Bǎowáng sānmèi niànfó zhízhǐ 寶王三昧念佛直指

Direct Pointing to niàn-fó as the King-of-Jewels Samādhi by 妙叶 (Sìmíng Jìzhào Miàoxié, 集)

About the work

A two-juǎn doctrinal-meditative handbook composed in the early Míng by the Tiāntái-affiliated Pure Land monk 妙叶 Miàoxié (also written 妙葉, dharma-name Jìzhào 寂照) of Sìmíng 四明 (modern Níngbō). The author’s self-preface is dated 洪武 22 (1389), fixing the work in the early Hóngwǔ reign. Twenty-two thematic chapters, organised around the application of the Bǎowáng sānmèi 寶王三昧 (“King-of-Jewels samādhi”) meditative tradition to niànfó practice.

Abstract

The Bǎowáng sānmèi of the title is a Tiāntái meditative category (drawn ultimately from the Niànfó sānmèi bǎowáng lùn 念佛三昧寶王論 KR6p0035 of the Táng author Fēixí 飛錫): a comprehensive samādhi in which all forms of meditation — zhǐ 止 (calming) and guān 觀 (contemplation), xìng 性 (nature) and xiàng 相 (mark), shì 事 (event) and 理 (principle) — are integrated through the recollection of the Buddha. Miàoxié’s contribution is to present niànfó as itself the bǎowáng sānmèi, the comprehensive meditative practice that subsumes all other forms of Buddhist cultivation.

The twenty-two chapters cover doctrinal foundations (the canonical Pure Land sūtras; the four lands doctrine; the three contemplations applied to niànfó; the analysis of xīn 心 / mind in Pure Land practice), polemical defence (against Chán objections; against the partisans of wéixīn jìngtǔ 唯心淨土 who would dissolve external Pure Land practice; against those who would treat niànfó as a merely beginner’s expedient), and practical instruction (daily yíguǐ 儀軌; the regimen of the niànfó retreat; the deathbed practice of zhìniàn 至念).

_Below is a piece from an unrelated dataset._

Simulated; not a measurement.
{"series": "H, at the vacancy that O214 leaves in a stack of amorphous Al₂O₃ on amorphous InGa₃Zn₂O₈, and in stacks made from the same glass, by the channel's share of In among In and Ga", "what_changes": "the channel's share of In among In and Ga, and with it the glass's own bonds and built-in field, as it rearranged when its cations were replaced. So a change between members is partly an accident of this small cell, and needn't have the sign of the mean over a film", "about": "These values are gathered from the members' own records, and the series may have further members that aren't given here. A pair of members is compared in the methods that have both. The methods disagree on it if two put it in opposite orders, each by more than any stated margin, and it's otherwise too close to tell if one is within that margin. Signs are counted likewise. A percentage is null where the mean size is within the margin. Agreement between methods doesn't show that they're right.", "quantities": [{"quantity": "the binding energy against the free atoms or radicals, in eV, with the Fermi level at mid-gap in the material that each member names", "methods_and_checks": [{"for": ["25%: a vacancy of O, with amorphous InGa₃Zn₂O₈", "75%: a vacancy of O, with amorphous In₃GaZn₂O₈"], "about": "Plane-wave PAW DFT, with waves that fade out about a cutoff of 510 eV and end at 561, the one k-point (¼, ¼, ¼) and 0.01 eV of Gaussian smearing. The meta-GGA r²SCAN and the screened hybrid HSE06 each relaxed all the atoms, at a fixed lattice. The learned potential PET-MAD proposed the forms. Each defect is in its lowest held charge, and a group such as OH is whole unless a note says otherwise. A layer's band edges are calculated apart, in the same functional on a k-mesh, and lined up by the potential at its inner atoms. They are the bulk material's, and lack a thin layer's confinement, though a monolayer's are those of the lone sheet. A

The work’s intellectual orientation is firmly within the Tiāntái Pure Land tradition descending through 知禮 Sìmíng Zhīlǐ (960–1028) and the Sìmíng line — Miàoxié locates himself self-consciously in this lineage — but the ambition of the Zhízhǐ is broader: to present a synthetic Pure Land doctrinal program suitable for a unified late-Yuán / early-Míng Buddhist establishment. It became one of the standard Tiāntái-Pure Land doctrinal handbooks of the later Míng and is regularly cited in the Pure Land literature of the period, including 袾宏 Yúnqī Zhūhóng’s Ēmítuó jīng shūchāo KR6p0028 and the Jìngtǔ shíyào KR6p0067 anthology of 成時 Chéngshí.

The Taishō text (T47N1974) is collated against the Korean canon, an original (原), and the Jiāxīng 嘉興 canon variant.

Translations and research

  • Ogasawara Senshū 小笠原宣秀. Chūgoku jōdokyō no kenkyū 中國淨土教の研究. Kyoto: Heirakuji, 1951 — discusses Miàoxié in the context of early-Míng Tiāntái Pure Land doctrine.
  • Mochizuki Shinkō 望月信亨. Chūgoku jōdo kyōrishi 中國淨土教理史. Kyoto: Hōzōkan, 1942/1964 — for the development of the bǎo-wáng sān-mèi concept.
  • Yü, Chün-fang. The Renewal of Buddhism in China: Chu-hung and the Late Ming Synthesis. New York: Columbia University Press, 1981 — touches on Miàoxié in connection with Yúnqī Zhūhóng’s later synthesis.